From Dr Hamid Hussain

20 December 2019



“Independence of Kashmir can only be achieved by Kashmiris. Outsiders can only help in two ways; with financial support and by advocating their cause. Kashmiris should forget that outsiders will fight their war. Such outside help will not be useful; in fact, it will have opposite effect on the struggle for independence. If control of the struggle is in the hands of outsiders, it is possible that they will sell Kashmiris for their own interests.
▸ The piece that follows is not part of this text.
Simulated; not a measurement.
{"defect": "a dangling bond on Si, backed by two Si and one O", "passivant": "H", "place": "0.6 Å into the Si from interface 1, the upper (001) face of Si under Al₂O₃", "stack": "Al₂O₃ on Si(001)", "series": ["one dangling bond's passivants (at H114, a dangling bond on Si, backed by two Si and one O) in a stack of Al₂O₃ on Si(001), by the passivant", "H on the dangling bonds in a stack of Al₂O₃ on Si(001)"], "model": "The clean cell has 255 atoms and is 10.9 × 10.9 Å in the plane. It repeats 17 Å of Si and 15 Å of amorphous Al₂O₃, with no vacuum. The cell is a periodic stack of 17 Å of Si(001), at its own r²SCAN lattice in the plane, and 15 Å of amorphous Al₂O₃, of about 3.2 g/cm³. The channel's two faces have 24 Si–O and 4 Si–H bonds, and 2 Si–Si between their own atoms. The film has just enough oxygen to close every shell. The learned potentials NEP89 and PET-MAD melted the film and cooled it over about 110 ps, with restraints that kept the faces' chosen bonds, the layers and a small dipole, and kept it from crystallising. It was chosen from several such quenches for a clean gap and a weak field in the channel, in r²SCAN. r²SCAN made and undid 12 defects in it, to let it settle, and relaxed its atoms and its period. A real interface has many local structures, and this is only one model. The disorder of so small a cell leaves a built-in field of about 0.7 V/nm in the film, in HSE06, which shifts its levels with depth.", "method": "Plane-wave PAW DFT in our DFT code, with waves that fade out about a cutoff of 510 eV and end at 561, the one k-point (¼, ¼, ¼) and 0.01 eV of Gaussian smearing. The meta-GGA r²SCAN and the screened hybrid HSE06 each relaxed all the atoms, at a fixed lattice. The learned potential PET-MAD, which knows no charge, relaxed 12 starts of the bare defect and 13 with the passivant, and proposed their forms. Rough neutral single points, and then the relaxed states' orbitals, suggested which charges could be stable with the Fermi level between about -1.6 and 2.7 eV on HSE06's scale below. No charge past ±4 was tried, nor past ±2 in a cell that differs from the clean one only by an O atom or an added H. r²SCAN relaxed the likeliest forms, and any that were built by rule, with the charge +1, 0 or −1 when bare and 0 with the passivant. In each charge that the passivated one held, it also relaxed any new form among the lowest two that another learned potential found from those forms and 32 or more distortions. HSE06 relaxed the lowest of them, and further starts. Each charge's lowest state was then solved again with a free spin and a search for lower electronic states. A charge counts only if it stays at the defect, and its periodic images are removed by this study's own solution of Komsa and Pasquarello's model for layered dielectrics. The single points are only of the charges that HSE06 holds. So small a cell can't show a shallow level. A layer's band edges are calculated apart, in the same functional on a k-mesh, and lined up by the potential at its inner atoms. They are the bulk material's, and lack a thin layer's confinement, though a monolayer's are those of the lone sheet. A crystal's have r²SCAN's shift from spin–orbit coupling, which nothing else has, and a glass's lie in the tails of its bands. No energy has vibrations or temperature.", "known_errors": "Against 10 measured activation energies of H₂'s reaction with dangling bonds and of the H's loss, with zero-point terms, HSE06 was 0.35 eV off on average (16% of their size). That missed our marks, but beat predicting no change between like cases. The others' mean misses were: HISS 0.36 eV (17%), r²SCAN 0.39 eV (18%). At the Si and Ge of a channel, its barriers counted from H₂ in the gas were on average 0.33 eV too low (21%), and its energies to free an H atom 0.48 eV too high (18%). Those are all in Si, SiGe, SiC or SiO₂, and no other material's, passivant's or step's energy was checked. r²SCAN's anharmonic X–H stretches were on average 2.2% from 12 measured ones, some of them on free surfaces. That missed our marks, but beat predicting no change between like cases. Against 10 measured levels of dangling bonds at Si and SiC under SiO₂, HSE06 was 0.58 eV off on average (28% of the gap). That failed our check, as it did no better between like cases than predicting no change. On Si its +1/0 levels were on average 0.31 eV too low (28%), and its 0/−1 levels 0.13 eV too high (12%). On SiC those of a C adatom over a second-layer C, which may not be the measured centre, were 2.01 eV too high (62%). Against 46 measured levels of main-group defects in bulk crystals, placed in the middle of such stacks' channels, HSE06 gave a value for 43, and was 0.13 eV off on average (7% of the gap). That missed our marks, but beat predicting no change between like cases. Against 24 measured levels of transition metals placed likewise, HSE06 was 0.18 eV off on average (13% of the gap). That passed our check. Against 9 measured levels in insulators, which are less surely assigned, HSE06 gave a value for 7, and was 0.54 eV off on average (8% of the insulator's calculated gap), mostly too low. That missed our marks, but beat predicting no change between like cases. Against 36 measured valence offsets at insulators, HSE06 was 0.73 eV off on average (36% of their size), mostly too low. That missed our marks, but beat predicting no change between like cases. HSE06's isotropic hyperfine couplings were a median of 22% from 9 measured ones. That missed our marks, but beat predicting no change between like cases. This stack's HSE06 barrier for holes from Si into amorphous Al₂O₃, as a mean over its interfaces, is 0.39 eV (12%) under the median of 5 laboratories' measurements, which span 0.8 eV. This stack's HSE06 barrier for electrons from the valence edge of Si into amorphous Al₂O₃, as a mean over its interfaces, is 0.74 eV (22%) under the median of 2 laboratories' measurements. A 4×4 k-mesh moved r²SCAN's formation energies of seven defects by up to 0.03 eV (about 1%) in a stack on Si that is 12 Å wide, and a Si vacancy's by 0.18 eV (about 5%) in one of 11 Å. The search for forms had one round unless the method says two, and it can miss a lower one, above all in a glass. After one round, a harder search put some charge over 0.1 eV lower in r²SCAN in 18 of 70 random defects, by 0.55 eV on average (19% of those formation energies) and up to 1.3. After two, a third round did so in 8 of 50 others, by 0.47 eV on average (23% of those formation energies) and up to 1.0. A state with fewer than two unpaired electrons had our DFT code's light search for lower electronic states, and its standard one lowered none of 180 such states. In 42 defects, VASP's r²SCAN levels on the same structures differed by 0.02 eV on average (1.0% of the first layer's HSE06 gap). In 29 cases drawn at random, a wider search from another seed found a passivated form over 0.1 eV lower in r²SCAN for 8, by up to 0.30 eV (7% of its binding energy). In 23 cases, VASP's r²SCAN binding energy on the same structures differed by 0.03 eV on average (0.6%).", "notes": ["The passivated site is the clean stack's own, which was built round this H.", "In each charge the search preferred forms in which the passivant stays as a cap on that atom. One with other bonds can be lower.", "The lone interstitial: In HSE06's charge +1 it brings the new bonds Si34–H256 and Si41–H256. In HSE06's charge −1 it brings the new bond Si37–H256.", "With the passivant: No other charge was run, as no form had an orbital at the defect that could take one in that range. This cell can't show a shallow level."], "conventions": "Edges, levels and orbitals count from each functional's own valence edge of Si, where that layer comes nearest to the bare defect, though a lone interstitial inside that layer counts from the edge at its own place. A built-in field makes that edge vary with depth, which moves any energy that changes the charge. A binding energy is what it takes to remove the passivant, and a reaction energy is negative where passivation gives energy off. An energy at an edge or at mid-gap has the Fermi level there in Si, and each defect in its lowest held charge. Atoms keep their numbers in the clean stack, added ones follow those, and z runs across the layers. Each near atom is at its periodic image nearest the defect, so a bond may cross the cell's edge. An IAO charge is an atom's charge in our DFT code's intrinsic atomic orbitals.", "band_edges_eV": {"HSE06": {"Si": {"valence": 0.0, "conduction": 1.13}, "amorphous Al₂O₃": {"valence": -2.19, "conduction": 3.25}}, "HISS": {"Si": {"valence": 0.0, "conduction": 1.41}, "amorphous Al₂O₃": {"valence": -2.62, "conduction": 3.89}}, "TASK": {"Si": {"valence": 0.0, "conduction": 1.0}, "amorphous Al₂O₃": {"valence": -1.85, "conduction": 4.27}}, "r²SCAN": {"Si": {"valence": 0.0, "conduction": 0.76}, "amorphous Al₂O₃": {"valence": -1.59, "conduction": 2.78}}, "G₀W₀ from HSE06, in the bulk crystal, on HSE06's scale, with no like correction to the defect's levels": {"known_error": "G₀W₀'s edges aren't shown to be better than the hybrids'. It has no vertex terms or vibrations, its gap of Si is 1.41 eV, or 26% over the 1.12 measured at room temperature, and a start from r²SCAN made seven crystals' gaps 6 to 15% narrower.", "Si": {"valence": -0.55, "conduction": 0.86}}}, "binding_energy_eV": {"against a free H atom": {"with both in charge 0": {"HSE06": 3.43, "HISS": 3.52, "r²SCAN": 3.43}, "at the valence edge": {"HSE06": 2.85, "HISS": 2.85, "r²SCAN": 3.1}, "at mid-gap": {"HSE06": 3.41, "HISS": 3.52, "r²SCAN": 3.43}, "at the conduction edge": {"HSE06": 3.24, "HISS": 3.4, "r²SCAN": 3.34}}, "against interstitial H, as found at one place 7.9 Å into the Si": {"at the valence edge, where HSE06 gives that the charge +1": {"HSE06": 1.48, "r²SCAN": 1.85}, "at mid-gap, where HSE06 gives that the charge +1": {"HSE06": 2.6, "r²SCAN": 2.56}, "at the conduction edge, where HSE06 gives that the charge −1": {"HSE06": 2.31, "r²SCAN": 2.44}}}, "reaction_energy_at_mid-gap_eV": {"exchanging atoms with H₂ molecules": {"HSE06": -1.15, "HISS": -1.26, "r²SCAN": -1.1}}, "effect on the gap of Si": {"bare, it has a deep level in the gap; with the passivant, it is neutral across the gap": ["HSE06", "HISS", "r²SCAN"]}, "lowest_held_charges_as_the_Fermi_level_rises_through_that_gap": {"bare": {"HSE06": ["+1", "0", "−1"], "HISS": ["+1", "0", "−1"], "TASK": ["+1", "0", "−1"], "r²SCAN": ["+1", "0", "−1"]}, "passivated": {"HSE06": ["0"], "HISS": ["0"], "r²SCAN": ["0"]}}, "charge_transition_levels_eV": {"bare": {"+1/0": {"HSE06": 0.58, "HISS": 0.67, "TASK": 0.53, "r²SCAN": 0.33}, "0/−1": {"HSE06": 0.94, "HISS": 1.29, "TASK": 0.56, "r²SCAN": 0.66}}, "passivated": "No deep level was found."}, "agreement_of_the_functionals": {"spread_of_the_binding_energy_at_mid-gap": "0.11 eV, or 3% of HSE06's binding energy", "all_give_the_reaction_with_the_elements_one_sign": true, "all_give_one_effect_on_the_gap": true}, "bare_at_mid-gap_in_HSE06": [{"charge": "+1", "net_spin_moment_mu_B": 0, "atoms": [{"atom": "Si103", "bonds_angstrom": {"O106": 1.695, "O233": 1.805, "Si93": 2.407, "Si92": 2.445}, "bond_angles_degrees": [92.5, 100.1, 105.0, 108.9, 121.3, 126.6], "iao_charge": 0.97, "iao_charge_in_the_clean_stack": 0.66}, {"atom": "Al132", "bonds_angstrom": {"O164": 1.836, "O236": 1.847, "O198": 1.865, "O178": 1.933, "O186": 1.943}, "iao_charge": 1.31, "iao_charge_in_the_clean_stack": 1.29}, {"atom": "O201", "bonds_angstrom": {"Al254": 1.753, "Al148": 1.847}, "bond_angles_degrees": [99.2], "iao_charge": -0.89, "iao_charge_in_the_clean_stack": -0.88}], "new_bonds_angstrom": {"Si103–O233": 1.81, "O106–Al170": 2.11}, "broken_bonds_angstrom": {"Al132–O201": 2.49}, "largest_move_of_a_host_atom_angstrom": {"within 5 Å": 1.08, "beyond": 0.35}, "included_correction_for_periodic_images_eV": 0.05}], "passivated_in_HSE06": [{"charge": "0", "net_spin_moment_mu_B": 0, "atoms": [{"atom": "Si103", "bonds_angstrom": {"H114": 1.475, "O106": 1.661, "Si92": 2.329, "Si93": 2.333}, "bond_angles_degrees": [105.9, 106.8, 107.6, 110.2, 112.0, 114.2], "iao_charge": 0.66, "iao_charge_in_the_clean_stack": 0.66}, {"atom": "H114", "bonds_angstrom": {"Si103": 1.475}, "iao_charge": -0.09, "iao_charge_in_the_clean_stack": -0.09}], "distances_across_the_defect_angstrom": {"Si103–H114": 1.47}, "largest_move_of_a_host_atom_angstrom": {"within 5 Å": 0.0, "beyond": 0.0}, "included_correction_for_periodic_images_eV": 0.0, "near_atoms_angstrom": {"Si103": [0.39, 0.28, -0.56], "H114": [-0.39, -0.28, 0.56], "O106": [1.54, 1.29, 0.07], "Si92": [-1.16, 1.34, -1.94], "Si93": [1.52, -1.43, -1.68], "O233": [0.1, -0.93, 2.63], "Al170": [0.95, 0.52, 2.85], "O225": [0.11, 1.98, 2.42], "O111": [-1.72, 3.08, 0.59], "Si104": [2.67, 2.48, -0.18], "Si100": [-2.64, 2.51, -0.59], "O144": [2.61, -0.02, 2.66], "Al137": [-1.58, 2.63, 2.25], "O238": [-2.81, -0.96, 2.4], "Al219": [-1.41, -1.21, 3.38], "Si102": [2.64, -2.9, -0.17], "O105": [-3.74, 1.39, -0.06], "Si87": [0.22, 2.79, -3.1], "Si88": [2.97, -0.05, -2.98]}}], "hydrogen's_vibrations_in_r²SCAN": {"charge": "0", "stretches_with_only_that_bond's_atoms_moving_per_cm": [{"bond": "Si103–H114", "length_angstrom": 1.476, "with_H": {"harmonic": 2258, "anharmonic_fundamental": 2193}, "with_D": {"harmonic": 1624, "anharmonic_fundamental": 1591}}], "harmonic_modes_of_its_H_with_all_other_atoms_held_per_cm": [630, 784, 2224], "their_zero_point_energy_eV": {"H": 0.226, "D": 0.16}}, "run_times": ["r²SCAN relaxation in our DFT code, 51 runs (254 to 256 atoms): 48 to 466 s each on 16 vCPUs (AMD EPYC, Intel Xeon).", "search of the defect's forms with the learned potential PET-MAD, 5 runs (254 to 256 atoms): 304 to 559 s each on 16 vCPUs (AMD EPYC, Intel Xeon).", "r²SCAN single point with a search for lower states in our DFT code, 8 runs (254 to 256 atoms): 108 to 524 s each on 16 vCPUs (AMD EPYC, Intel Xeon).", "r²SCAN rough single points on the proposed forms in our DFT code, 6 runs (254 to 256 atoms): 52 to 113 s each on 16 vCPUs (AMD EPYC, Intel Xeon).", "HSE06 relaxation in our DFT code, 2 runs (255 atoms): 289 to 419 s each on 16 vCPUs (AMD EPYC, Intel Xeon 6975P-C).", "HSE06 single point with a search for lower states in our DFT code (255 atoms): 433 s on 32 vCPUs (AMD EPYC).", "HSE06 relaxation in our DFT code, 7 runs (254 to 256 atoms): 14 to 37 s each on one H200.", "HSE06 single point with a search for lower states in our DFT code, 5 runs (254 to 256 atoms): 30 to 35 s each on one H200.", "HISS single point with a search for lower states in our DFT code, 3 runs (254 atoms): 49 to 76 s each on one H200.", "HISS single point with a search for lower states in our DFT code, 2 runs (255 atoms): 512 to 1,144 s each on 32 vCPUs (AMD EPYC, AMD EPYC 9755).", "TASK single point with a search for lower states in our DFT code, 4 runs (254 to 255 atoms): 87 to 258 s each on 16 vCPUs (AMD EPYC, Intel Xeon).", "relaxations with a learned potential, and not DFT, 8 runs (255 to 256 atoms): 3 to 14 s each on one shared H100.", "HSE06 single point with a search for lower states in our DFT code, 2 runs (255 to 256 atoms): 33 to 40 s each on one H100.", "r²SCAN displacements of hydrogen in our DFT code (255 atoms): 489 s on 16 vCPUs (Intel Xeon).", "HSE06 relaxation in our DFT code, 3 runs (256 atoms): 16 to 25 s each on one H100."]}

It is in the interest of Kashmiris that they should get advice as well as financial help from outsiders but never ask them to come and fight their war in Kashmir. In this case they will lose control. Long term sacrifice and not temporary emotional outburst will serve their cause and long term sacrifice can only be done by Kashmiris”.
Head of Jama’at Ahmadiyya, Mirza Bashir Uddin Mahmud, 27 September 1931

Jama’at Ahmadiyya is a sect founded by Mirza Ghulam Ahmad (1835-1908). In early twentieth century, it was a small community with disciples mainly from Punjab; the birthplace of the founder. There was much hostility against the group in view of doctrinal differences especially when Mirza claimed to be Messiah and prophet. Agitation of orthodox clerics over decades finally culminated in an unprecedented act where Pakistan’s parliament declared the sect non-Muslim in 1974. This started a wave of persecution forcing many Ahmadis to leave the country and find refuge all over the world. General hostility including outright abuse against the group is at such an abnormal state that it is impossible to have any kind of meaningful discourse about the role of Ahmadis in Kashmir as well as independence movement of Pakistan. This part of the history disappeared from almost all historical works in Pakistan.

Kashmir was a Muslim majority princely state ruled by a Hindu Dogra ruler. Kashmiri Muslims were economically poor and politically powerless. Muslims of neighboring Punjab, many with Kashmiri heritage were concerned about the plight of Kashmiri Muslims. In 1911, they established All India Kashmiri Muslim Conference (AIKMC) in Lahore. This organization remained only on paper with no connection with Kashmiri Muslims and no program. In the summer of 1931, simmering discontent in Kashmir resulted in riots. On 25 July 1931, leading Muslims mainly from Punjab gathered at Simla and established All India Kashmir Committee (AIKC). The list of attendees of this meeting included literary and intellectual powerhouse Sir Muhammad Iqbal, head of Ahmadiyya community Mirza Bashir Uddin Mahmud Ahmad, leading Punjabi politician Sir Mian Fazal Hussain, Nawab of Maler Kotla Sir Muhammad Zulfiqar Ali Khan, Nawab of Kanj Pura Ibrahim Ali Khan, leading cleric of Delhi’s Barelvi community Khawaja Hassan Nizami and a former teacher of the leading orthodox Sunni seminary Darul-Uloom Deoband Maulvi Mirak Shah. Fazal Hussain wanted Iqbal to head the organization but on recommendation of Iqbal, Mirza Mahmud was unanimously chosen as president of AIKC. Muslims of different walks of life were members of AIKC including politicians affiliated with different parties, lawyers, educationalists, landed aristocracy, clerics from different schools of thoughts, journalists and businessmen. At no other time, such a consensus developed among diverse Muslim population of India.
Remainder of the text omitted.